During my time in Sri Lanka, I grew fond of the locals and their stories. Hit by tsunamis, landslides and religious differences they told me stories of addiction and abuse but also of love. As I was passing through, intimate relations opened up in an instant, and I had the privilege to glance into these people’s lives. Apart from the hustling tuk-tuk drivers and sellers, I was greeted with sincere curiosity, compassion, and an eagerness to help.
Countless people carried my heavy camera bag, filled with all my valuables, on public transit so I could hold on and safely watch the landscape speed by during the horrific rides. Without a shared language, a little girl saved me from a rainstorm in the mountainous fields, and I got refuge at a group home filled with giggling women. One of them, either pregnant or sick, was actively attended to by the others and they brought tea from a hole in the lime green wall connected to the kitchen. The whole tiny village was buzzing because of my presence and cheeky children were enthusiastically bursting out words in English as I walked past when the storm cleared.

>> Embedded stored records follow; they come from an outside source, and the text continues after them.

ΔK only) of 0.0023 ns⁻¹, an average inverse relaxation time for phonon-defect scattering at 1 THz (force-constant change ΔK only) of 0.042 ns⁻¹, an average inverse relaxation time for phonon-defect scattering at 1.5 THz (force-constant change ΔK only) of 0.39 ns⁻¹, an average inverse relaxation time for phonon-defect scattering at 2 THz (force-constant change ΔK only) of 3.2 ns⁻¹ and an average inverse relaxation time for phonon-defect scattering at 3 THz (force-constant change ΔK only) of 69 ns⁻¹. PBEsol (partly with r2SCAN force constants) + T-matrix and Boltzmann transport gives B replacing Al (B_Al) in AlSb (neutral defects at 1e20 cm⁻³) (remark: the same calculation in r2SCAN missed its lab check) an average inverse relaxation time for phonon-defect scattering at 0.5 THz (force-constant change ΔK only) of 0.031 ns⁻¹, an average inverse relaxation time for phonon-defect scattering at 1 THz (force-constant change ΔK only) of 0.76 ns⁻¹, an average inverse relaxation time for phonon-defect scattering at 1.5 THz (force-constant change ΔK only) of 15 ns⁻¹, an average inverse relaxation time for phonon-defect scattering at 2 THz (force-constant change ΔK only) of 66 ns⁻¹ and an average inverse relaxation time for phonon-defect scattering at 3 THz (force-constant change ΔK only) of 61 ns⁻¹. HSE06 (partly with r2SCAN force constants) + T-matrix and Boltzmann transport gives Cr replacing Ga (Cr_Ga) in GaN (q = +1, S = 2/2, without phonon–carrier scattering, n_def = 1×10²⁰ cm⁻³) (remark: the same calculation in r2SCAN missed its lab check on dopants that give free carriers; the defect's scattering is probably a little low; leaves out scattering by the defect's spin or reorientation; the change in the bonds probably reaches beyond the atoms calculated; from a small supercell, whose images affect the defect strongly) an average inverse relaxation time for phonon-defect scattering at 1 THz (force-constant change ΔK only) of 0.0067 ns⁻¹, an average inverse relaxation time for phonon-defect scattering at 1.5 THz (force-constant change ΔK only) of 0.037 ns⁻¹, an average inverse relaxation time for phonon-defect scattering at 2 THz (force-constant change ΔK only) of 0.13 ns⁻¹, an average inverse relaxation time for phonon-defect scattering at 3 THz (force-constant change ΔK only) of 0.73 ns⁻¹, an average inverse relaxation time for phonon-defect scattering at 4 THz (force-constant change ΔK only) of 2.9 ns⁻¹ and an average inverse relaxation time for phonon-defect scattering at 6 THz (force-constant change ΔK only) of 14 ns⁻¹.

Calculated properties

When PtTe2 (P-3m1) is calculated with r2SCAN+D4, the E_exf per unit area is 23.23 meV/Å^2.
We ran r2SCAN+D4 on GeAs2 (#55) and found that its E_exf per unit area is 18.9 meV/Å^2.
When Ni2MnTe3 (#11) is calculated with r2SCAN+rVV10, the E_exf per unit area is 26.0 meV/Å^2 and the exfoliation energy without dispersion correction is 7.7 meV/Å^2.
We ran r2SCAN+D4 on Ge4TeS3 (P-1) and found that its E_exf per unit area is 24.7 meV/Å^2, its depth of the highest occupied state below the vacuum level in an isolated layer is 5.047 eV, its net magnetic moment per unit area of a freestanding monolayer is 0 μB per nm², its theoretical minimum vertical gap of the isolated monolayer minus its band gap is 0.06 eV and its theoretical ΔEg (free-standing 1L − bulk) is 0.58 eV.
We ran r2SCAN+D4 on AuI (P42/ncm) and found that its E_exf per unit area is 13.4 meV/Å^2.
We ran r2SCAN+D4 on 1T-ZrTe2 (#164) and found that its E_exf per unit area is 16.1 meV/Å^2 and its exfoliation energy without dispersion correction is 6.01 meV/Å^2.
We ran r2SCAN+rVV10 on FeV2Se5 (Cmcm) and found that its E_exf per unit area is 19.6 meV/Å^2 and its exfoliation energy without dispersion correction is 2.93 meV/Å^2.
We ran r2SCAN+D4 on Ge3Te4 (#166) and found that its E_exf per unit area is 18.8 meV/Å^2.
When AgSb2Te4 (#166) is calculated with r2SCAN+rVV10, the E_exf per unit area is 22.5 meV/Å^2, the depth of the highest occupied state below the vacuum level in an isolated layer is 4.903 eV, the net magnetic moment per unit area of a freestanding monolayer is 0 μB per nm², the theoretical ΔEg (free-standing 1L − bulk) is 0.00 eV and the vacuum level difference across the freestanding monolayer is 0.00 eV.
When Sb3AsTe6 (#11) is calculated with r2SCAN+D4, the E_exf per unit area is 26.8 meV/Å^2.
We ran r2SCAN+rVV10 on ZrF4 (#139) and found that its E_exf per unit area is 40.6 meV/Å^2 and its exfoliation energy without dispersion correction is 26.78 meV/Å^2.
When AsSe (Pbcn) is calculated with r2SCAN+D4, the E_exf per unit area is 24.5 meV/Å^2 and the exfoliation energy without dispersion correction is 11.49 meV/Å^2.
When InBi (#129) is calculated with r2SCAN+rVV10, the E_exf per unit area is 33.3 meV/Å^2 and the exfoliation energy without dispersion correction is 16.76 meV/Å^2.
When MnTa2Te6 (#12) is calculated with r2SCAN+rVV10, the E_exf per unit area is 24.33 meV/Å^2.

Computed values

r²SCAN run on α-FeF3 (remark: not the ground state) finished: lattice parameter a = 5.020 Å, cell length c = 13.46 Å; vs experimental value: a = 5.21, c = 13.32 Å (VF3 type)
HSE06@PBE run on β-GaS, two-dimensional crystal, 1 layer finished: theoretical band gap = 3.3 eV; vs experimental value: GaS (hexagonal layered, P63/mmc): optical gap = 3.02 eV (few layers, film, 2 layers, UV-visible absorption spectroscopy)
rev-vdW-DF2 run on WSSe (space group P-3m1), two-dimensional crystal, 3 layers (remark: doubtful) finished: ionisation energy = 5.5 eV
GGA-PBEsol run on GaAlN2, (11-20) film, about 8 Å thick, with Sc for the outermost Ga finished: conduction band minimum below the vacuum level = 2.1 eV
HSE06@PBE run on La2O2Se (space group C2/m), under +1% of biaxial strain in the (10-10) plane finished: theoretical max. energy gap near EF = 3.390 eV, theoretical energy of the lowest unoccupied state relative to the highest occupied state = 3.390 eV
GGA-PBE run on Ni3Pt2CoFe2 (space group C2/m) finished: DOS within ~0.4 eV of EF = 0.877 states/eV per atom, DOS spin polarization near EF = -55.29 %, maximum local spin moment = 2.954 μ_B
PET-OMat-S (machine-learned potential) run on ZrLuSb(100) (space group I4/mmm), 6.4 Å film finished: surface formation energy = 1.2 J m-2
GGA-PBEsol run on Ta2HfGe2Si4(001) (space group C222), 6.7 Å film finished: mean nearest-neighbor separation = 2.641 Å, film thickness measured between the outermost atomic centers = 4.728 Å, min. internuclear distance = 2.593 Å
r²SCAN+rVV10 run on fcc Ir (space group Fm-3m), (110) surface, 16.3 Å film (remark: doubtful: it includes the strain energy of another functional's geometry) finished: surface formation energy = 3.5 J m-2
GGA-PBEsol run on HgCs2GeCl6 (space group Amm2), neutral vacancy on the chlorine sublattice (next to 1 Ge and 1 Hg), 30-atom cell finished: average nearest-neighbor outward relaxation at the defect site = -0.052 Å, maximum host-atom displacement = 0.310 Å
r²SCAN run on LiSe (space group P63/mmc) finished: theoretical density = 3.694 g/cm³, mean nearest-neighbor separation = 2.581 Å, lattice parameter a = 4.181 Å, cell length c = 10.20 Å, average Se nearest-neighbor distance = 2.432 Å
PET-MAD-S 1.6+D3(BJ) (machine-learned potential) run on Ge4Si (space group C2/m), neutral H interstitial, 30-atom cell, Si-rich finished: energy of formation = 1.3 eV
GGA-PBEsol run on NbVO4 (space group F222) finished: magnetization M = 0.3 μB/atom
PET-OMAD-S+D3(BJ) (machine-learned potential) run on SnTiS3Se (space group P3m1), neutral titanium-on-tin antisite, 24-atom cell, from the pure elements finished: energy of formation = -2.2 eV
DFT-LDA run on CdHgSSe (space group R3m) finished: ΔHf = -0.4 eV/atom
PET-OMAD-S (machine-learned potential) run on FeB-type HfSi(010), 3.8 Å film finished: surface formation energy = 2.1 J m-2
HSE06+D3(BJ) run on In3P2Sb(100) (space group I-4m2), 4.3 Å film finished: conduction band minimum below the vacuum level = 3.3 eV
DFT-LDA run on Al3CuIr(11-20) (space group P3m1), 8.4 Å film finished: WF = 4.9 eV
HSE run on ordered Mg0.5Cd0.5Se (space group P63mc) finished: theoretical max. energy gap near EF = 2.219 eV, theoretical energy of the lowest unoccupied state relative to the highest occupied state = 2.219 eV
HSE06@PBE run on AlGaLu2O6 (space group C2/m) finished: theoretical band gap = 5.1 eV
GGA-PBEsol run on Zn2HgCdS4 (space group Cm), neutral vacancy on the sulfur sublattice (next to 3 Cd and 1 Zn), under +1% of biaxial strain in the (10-10) plane, 32-atom cell finished: average nearest-neighbor outward relaxation at the defect site = -0.234 Å, maximum host-atom displacement = 0.488 Å
PET-OMat-S (machine-learned potential) run on In2SbAs (space group P-4m2) finished: bulk modulus B0 = 44 GPa
DFT-LDA run on Zn4AgNi3(010) (space group Cmmm), 12.0 Å film finished: DOS within ~0.2 eV of EF = 0.423 states/eV per atom
rev-vdW-DF2 run on BiAgOCl2 (space group Cmcm) (remark: doubtful: differences from other cells or methods may come from unequal k-meshes, smearings or other settings) finished: me* = 0.44 m₀
GGA-PBEsol run on CdPO3, two-dimensional crystal finished: conduction band minimum below the vacuum level = 6.0 eV
GGA-PBEsol run on ordered CdS0.5Se0.5 (space group P4/mmm), neutral vacancy on the sulfur sublattice, 32-atom cell finished: DOS within ~0.4 eV of EF = 0.116 states/eV per atom
r²SCAN+D3(BJ) run on ordered Cd0.6Zn0.4S(010) (space group Cm), 6.0 Å film finished: theoretical direct band gap = 2.337 eV
revPBE run on AgCl, (001) film, about 11 Å thick, with Na for the outermost Ag finished: ionisation energy = 4.9 eV
GGA-PBE run on δ-TiH2(111) (space group Fm-3m), 23.0 Å film finished: DOS within ~0.2 eV of EF = 0.654 states/eV per atom
DFT-LDA run on NiCoFe2B4 (space group Pm), boron-site aluminum (next to 2 B, 2 Co, 3 Fe and 2 Ni), 6.25% Al finished: lattice parameter a = 3.933 Å, b lattice parameter = 3.064 Å, cell length c = 5.135 Å, average of the 9 shortest interatomic distances from the doping site = 2.195 Å, ΔV/V (per-atom volumes) = 3.472 %
HSE run on GaCsS2-mC16, neutral vacancy on the cesium sublattice, 32-atom cell finished: total spin moment per cell = 1 μ_B, maximum local spin moment = 0.077 μ_B
DFT-LDA run on AlGaInAs3(11-20) (space group P3m1), 6.1 Å film finished: theoretical direct band gap = 0.558 eV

We ran PBEsol (partly with r2SCAN force constants) + T-matrix and Boltzmann transport on B_C in 4H-SiC (4H polytype, quasi-cubic C site, q = 0, spin moment 1 μB, defect density 1e20 cm⁻³) (remark: the same calculation in r2SCAN missed its lab check; leaves out scattering by the defect's spin or reorientation; rough, as its electronic state depends on the k-points; the force constants are rough; sensitive to a small gap between the defect's levels) and found that its average inverse phonon lifetime due to defects at 2 THz is 0.45 ns⁻¹, its average inverse phonon lifetime due to defects at 3 THz is 2.3 ns⁻¹, its average inverse phonon lifetime due to defects at 4 THz is 7.8 ns⁻¹, its average inverse phonon lifetime due to defects at 6 THz is 47 ns⁻¹, its average inverse phonon lifetime due to defects at 8 THz is 76 ns⁻¹ and its average inverse phonon lifetime due to defects at 12 THz is 64 ns⁻¹. When Pt_Ga in hexagonal GaN (charge q = 0, 2S = 3, n_def = 1×10²⁰ cm⁻³) is calculated with HSE06 (partly with r2SCAN force constants) + T-matrix and Boltzmann transport (remark: the same calculation in r2SCAN missed its lab check; leaves out scattering by the defect's spin or reorientation), the average inverse phonon lifetime due to defects at 1 THz is 0.28 ns⁻¹, the average inverse phonon lifetime due to defects at 1.5 THz is 3.3 ns⁻¹, the average inverse phonon lifetime due to defects at 2 THz is 85 ns⁻¹, the average inverse phonon lifetime due to defects at 3 THz is 59 ns⁻¹, the average inverse phonon lifetime due to defects at 4 THz is 33 ns⁻¹ and the average inverse phonon lifetime due to defects at 6 THz is 50 ns⁻¹. We ran r2SCAN + T-matrix and Boltzmann transport on Ni_Al in w-AlN (charge q = 0, 2S = 3, n_def = 1×10²⁰ cm⁻³) (remark: this method missed its lab check; leaves out scattering by the defect's spin or reorientation) and found that its average inverse phonon lifetime due to defects at 2 THz is 0.28 ns⁻¹, its average inverse phonon lifetime due to defects at 3 THz is 2.0 ns⁻¹, its average inverse phonon lifetime due to defects at 4 THz is 12 ns⁻¹, its average inverse phonon lifetime due to defects at 6 THz is 200 ns⁻¹, its average inverse phonon lifetime due to defects at 8 THz is 72 ns⁻¹ and its average inverse phonon lifetime due to defects at 12 THz is 77 ns⁻¹. We ran PBEsol (partly with r2SCAN force constants) + T-matrix and Boltzmann transport on Mg on Ga's site in β-Ga2O3 [C2/m] (octahedral Ga site, charge -1, no free-carrier scattering, 1e20 defects/cm³) (remark: the same calculation in r2SCAN missed its lab check on dopants that give free carriers; the defect's scattering is probably a little low) and found that its average inverse phonon lifetime due to defects at 1.5 THz is 0.32 ns⁻¹, its average inverse phonon lifetime due to defects at 2 THz is 1.2 ns⁻¹, its average inverse phonon lifetime due to defects at 3 THz is 5.0 ns⁻¹, its average inverse phonon lifetime due to defects at 4 THz is 20 ns⁻¹ and its average inverse phonon lifetime due to defects at 6 THz is 60 ns⁻¹. We ran PBEsol (partly with r2SCAN force constants) + T-matrix and Boltzmann transport on Sn_P in zinc-blende GaP [F-43m] (-1 charge state, 1 × 10²⁰ defects per cm³, excluding phonon scattering by free carriers) (remark: the same calculation in r2SCAN missed its lab check on dopants that give free carriers; the defect's scattering is probably a little low) and found that its average inverse phonon lifetime due to defects at 0.5 THz is 0.025 ns⁻¹, its average inverse phonon lifetime due to defects at 1 THz is 0.60 ns⁻¹, its average inverse phonon lifetime due to defects at 1.5 THz is 9.2 ns⁻¹, its average inverse phonon lifetime due to defects at 2 THz is 150 ns⁻¹ and its average inverse phonon lifetime due to defects at 3 THz is 63 ns⁻¹. When N_O in baddeleyite-type HfO2 (3-fold O site, q = -1, 1e20 cm⁻³ defects, no phonon-carrier scattering) is calculated with PBEsol (partly with r2SCAN force constants) + T-matrix and Boltzmann transport (remark: the same calculation in r2SCAN missed its lab check on dopants that give free carriers; the defect's scattering is probably a little low; the host's anharmonic force constants fit less well than usual), the average inverse phonon lifetime due to defects at 1.5 THz is 0.23 ns⁻¹, the average inverse phonon lifetime due to defects at 2 THz is 0.92 ns⁻¹, the average inverse phonon lifetime due to defects at 3 THz is 10 ns⁻¹, the average inverse phonon lifetime due to defects at 4 THz is 15 ns⁻¹, the average inverse phonon lifetime due to defects at 6 THz is 13 ns⁻¹ and the average inverse phonon lifetime due to defects at 8 THz is 29 ns⁻¹. We ran r2SCAN + T-matrix and Boltzmann transport on B_Sn in rutile SnO2 [P4_2/mnm] (defect charge -1, off-center B resembling an interstitial next to a vacancy, scattering by free carriers excluded, 1e20 defects per cm³) (remark: this method missed its lab check on dopants that give free carriers; the defect's scattering is probably a little low) and found that its average inverse phonon lifetime due to defects at 1.5 THz is 4.1 ns⁻¹, its average inverse phonon lifetime due to defects at 2 THz is 15 ns⁻¹, its average inverse phonon lifetime due to defects at 3 THz is 100 ns⁻¹, its average inverse phonon lifetime due to defects at 4 THz is 120 ns⁻¹, its average inverse phonon lifetime due to defects at 6 THz is 170 ns⁻¹ and its average inverse phonon lifetime due to defects at 8 THz is 130 ns⁻¹. When P_i in alpha-Al2O3 (+3 charge state, 1 × 10²⁰ defects per cm³, excluding phonon scattering by free carriers) is calculated with r2SCAN + T-matrix and Boltzmann transport (remark: this method missed its lab check on dopants that give free carriers; the defect's scattering is probably a little low), the average inverse phonon lifetime due to defects at 2 THz is 1.7 ns⁻¹, the average inverse phonon lifetime due to defects at 3 THz is 9.6 ns⁻¹, the average inverse phonon lifetime due to defects at 4 THz is 41 ns⁻¹, the average inverse phonon lifetime due to defects at 6 THz is 390 ns⁻¹, the average inverse phonon lifetime due to defects at 8 THz is 330 ns⁻¹ and the average inverse phonon lifetime due to defects at 12 THz is 280 ns⁻¹. When Er on In's site in ZnInGaO4 [R3m] (ordered model, neutral, 1e20 defects/cm³) is calculated with r2SCAN + T-matrix and Boltzmann transport (remark: this method missed its lab check; the real, disordered material conducts heat much less well), the average inverse phonon lifetime due to defects at 0.5 THz is 0.0046 ns⁻¹, the average inverse phonon lifetime due to defects at 1 THz is 0.080 ns⁻¹, the average inverse phonon lifetime due to defects at 1.5 THz is 0.86 ns⁻¹, the average inverse phonon lifetime due to defects at 2 THz is 38 ns⁻¹, the average inverse phonon lifetime due to defects at 3 THz is 22 ns⁻¹ and the average inverse phonon lifetime due to defects at 4 THz is 37 ns⁻¹. We ran PBEsol (partly with r2SCAN force constants) + T-matrix and Boltzmann transport on O on C's site in C [Fd-3m] (neutral, 2 unpaired electrons, 1e20 defects/cm³) (remark: the same calculation in r2SCAN missed its lab check; leaves out scattering by the defect's spin or reorientation; from a small supercell, whose images affect the defect strongly) and found that its average inverse phonon lifetime due to defects at 4 THz is 0.29 ns⁻¹, its average inverse phonon lifetime due to defects at 6 THz is 1.7 ns⁻¹, its average inverse phonon lifetime due to defects at 8 THz is 7.3 ns⁻¹, its average inverse phonon lifetime due to defects at 12 THz is 160 ns⁻¹, its average inverse phonon lifetime due to defects at 16 THz is 130 ns⁻¹ and its average inverse phonon lifetime due to defects at 24 THz is 99 ns⁻¹. We ran PBEsol (partly with r2SCAN force constants) + T-matrix and Boltzmann transport on Mn_In in zinc-blende InP (q = -1, S = 5/2, without phonon–carrier scattering, n_def = 1×10²⁰ cm⁻³) (remark: the same calculation in r2SCAN missed its lab check on dopants that give free carriers; the defect's scattering is probably a little low; leaves out scattering by the defect's spin or reorientation; the change in the bonds probably reaches beyond the atoms calculated) and found that its average inverse phonon lifetime due to defects at 0.5 THz is 0.039 ns⁻¹, its average inverse phonon lifetime due to defects at 1 THz is 0.94 ns⁻¹, its average inverse phonon lifetime due to defects at 1.5 THz is 9.1 ns⁻¹, its average inverse phonon lifetime due to defects at 2 THz is 43 ns⁻¹ and its average inverse phonon lifetime due to defects at 3 THz is 28 ns⁻¹. We ran HSE06 (partly with r2SCAN force constants) + T-matrix and Boltzmann transport on a vacancy on B's site in zinc-blende BP [F-43m] (charge -3, no free-carrier scattering, 1e20 defects/cm³) (remark: the same calculation in r2SCAN missed its lab check on dopants that give free carriers; from a small supercell, whose images affect the defect strongly; a lower structure may have been missed; this charge state may not be the stable one) and found that its average inverse phonon lifetime due to defects at 1.5 THz is 0.15 ns⁻¹, its average inverse phonon lifetime due to defects at 2 THz is 0.49 ns⁻¹, its average inverse phonon lifetime due to defects at 3 THz is 2.7 ns⁻¹, its average inverse phonon lifetime due to defects at 4 THz is 10 ns⁻¹, its average inverse phonon lifetime due to defects at 6 THz is 140 ns⁻¹ and its average inverse phonon lifetime due to defects at 8 THz is 190 ns⁻¹.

Formula  Symmetry  Theory  Result
Na3La2PuTe6  No. 12  r2SCAN+rVV10  m_e*[010] 8.7 m_e
SrPtP  No. 26  r2SCAN  per-atom electron population of the occupied Pt(5d) states 9.1; mean energy of the filled platinum 5d states measured from the valence band edge -3.89 eV; per-atom electron population of the occupied P(3p) states 4.2; mean energy of the filled phosphorus 3p states measured from the valence band edge -3.67 eV
PtGaO4  No. 109  r2SCAN  ρλ figure of merit along the worst transport axis 187 ×10⁻¹⁶ Ω m²; charge-current spin polarization P_j -100 %
Ag6Ga5Al  C2/m  r2SCAN  ε_2 at 0.5 eV excluding the intraband (Drude) term 90; ε_2 at 0.75 eV excluding the intraband (Drude) term 54; ε_2 at 1 eV excluding the intraband (Drude) term 33; ε_2 at 1.25 eV excluding the intraband (Drude) term 23; ε_2 at 1.5 eV excluding the intraband (Drude) term 18; ε_2 at 2 eV excluding the intraband (Drude) term 18
K2TiOs3O12  No. 5  r2SCAN  minimum osmium–oxygen bond distance d_min 1.78 Å; minimum titanium–oxygen bond distance d_min 1.83 Å; minimum potassium–oxygen bond distance d_min 2.82 Å
Ti2NbFe  No. 123  r2SCAN  Re(ε) at 633 nm -3.9; imaginary relative permittivity (2nk) at 633 nm 24
BaRh2Al5  No. 71  r2SCAN  unscreened free-electron (Drude) plasma energy 4.61 eV; unscreened plasma energy (minimum over polarisation directions) 3.80 eV; lowest plasmon energy 12.82 eV; plasmonic FOM (−Re ε/Im ε) at 633 nm 0.59; solar-weighted absorptance of an optically thick sample 39 %; daylight transmittance of a 10 nm film 41 %
Cs2CdZnP2  Ibam  r2SCAN+rVV10  energy above the convex hull 23 meV/atom; cohesive energy 2.44 eV per atom; volumetric mass density 5.11 g cm⁻³
Ti4NiAl11  P4mm  r2SCAN  V_zz at the Ni nucleus 4.80 ×10²¹ V/m²; Ni-site field-gradient asymmetry parameter 0.00; magnitude of C_Q(Ni) 18.8 MHz; position of the highest-frequency peak in the nickel NQR spectrum 9.39 MHz
ScNiIrSn  No. 216  r2SCAN  wavelength at the reflectance minimum 560 nm; reflectance at the dip 39 %
MnAl  No. 141  r2SCAN  plasma energy 4.63 eV; RMS Fermi velocity 5.61 ×10⁵ m/s; figure of merit ρ_0λ 15.5 ×10⁻¹⁶ Ω m²; lowest free-carrier plasma energy 3.52 eV; maximum plasma frequency 5.09 eV; figure of merit ρλ along the optimal transport axis 14.1 ×10⁻¹⁶ Ω m²
Tl4SBrF  No. 11  r2SCAN+rVV10  average QTAIM charge of Tl 0.62 e; average QTAIM charge of S -1.00 e; average QTAIM charge of Br -0.68 e; average QTAIM charge of F -0.79 e
Hf5Mn4In  No. 123  r2SCAN + SOC  magnetic anisotropy constant K 11.9 MJ/m³; E_MCA 6.6 meV per magnetic atom
SrCaGaSn  No. 38  r2SCAN  ΔE_f -0.67 eV per atom
Zr3Pd2PtIn3  No. 189  r2SCAN  mean atomic volume 19.6 Å³/atom
NaBa3TaO6  No. 167  r2SCAN  Pugh ratio (K/G) 2.14; longitudinal sound velocity 4.83 km/s; S-wave velocity V_S 2.59 km/s; Debye velocity 2.90 km/s; characteristic Debye temperature Θ 338 K; theoretical minimum κ_L 0.86 W m-1 K-1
Ni3V2O8 (space group Cmce), Ga substituting for V, 1 in 4 by DFT (PBEsol) → energy of substitution 3.53 eV
In2GeSTe2 (space group Fmm2) by DFT (r2SCAN) → calculated bandgap 0.00 eV
intermetallic Ti2Ni2AlBi (space group I-42d), (110) facet, film thickness 10.3 Å by SOGGA → E_surf 1.97 J m⁻²
MgCd5Hg2Se8 (space group Cm) by DFT (r2SCAN) → mean atomic volume 28.7 Å³ per atom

The man with the moustache spent most of his life in misery accompanied with alcohol to cope, until he one day woke up and changed it all. He went to the temple without knowing why, stopped drinking and now he is helping others to heal. He radiates an enormous sadness, filled with the warmest compassion. He is much like the man in the other portrait who is an incredibly loyal caretaker at a retreat owned by an adorable couple. Spreading an air of empathy, grace, and a willingness to help, he cut up a coconut for me to drink and gladly posed for shots.